Check these three statements against the web page on the Twitter sentiment analysis project below, answering yes or no for each and quoting the exact words that decide it.
1. The page gives the last sync as 22 days ago.
2. Ecosyste.ms: Awesome is described as a closed API service.
3. The README says that an article describes the project in details.
═════ Text passage ═════
Ecosyste.ms: Awesome

An open API service indexing awesome lists of open source software.

Awesome Lists | Featured Topics | Projects

https://github.com/r13i/twitter-sentiment-analysis

What if we could see the emotions and moods of people through the breadcrumbs they leave on Twitter ?
https://github.com/r13i/twitter-sentiment-analysis

docker emotions influxdb kafka natural-language-processing nlp python sentiment-analysis tweets twitter

Last synced: 22 days ago
JSON representation

What if we could see the emotions and moods of people through the breadcrumbs they leave on Twitter ?

Awesome Lists containing this project

README

        

# Tales of Twitter
What if we could see the sentiments of people through the breadcrumbs they leave on Twitter ?

## Quick Access Links

This project is described in details in [this article](https://medium.com/@redouane.achouri/twitter-sentiment-analysis-a-tale-of-stream-processing-8fd92e19a6e6).

Final dashboard can be found here: [grafana.redouaneachouri.com](https://grafana.redouaneachouri.com/d/twitter-sentiment-analysis/twitter-sentiment-analysis).
═════ Available data ═════
DFT results

tetragonal ordered Cd0.25Zn0.75S (102) (space group I-42m) by r²SCAN => ionisation energy 6.30 eV
trigonal AsNaTe2Zr2 (space group P-3m1) by r²SCAN => heat of formation -1.23 eV atom⁻¹
cubic In4LiPd3 (space group Im-3m) by r²SCAN => magnetization M 0.00 μB per atom
orthorhombic LuMn2O5 (201) (space group Pbam) by r²SCAN => surface energy γ 1.23 J m⁻²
═════
Written answer:
1. Yes: "Last synced: 22 days ago"
2. No: "An open API service"
3. Yes: "This project is described in details in [this article]"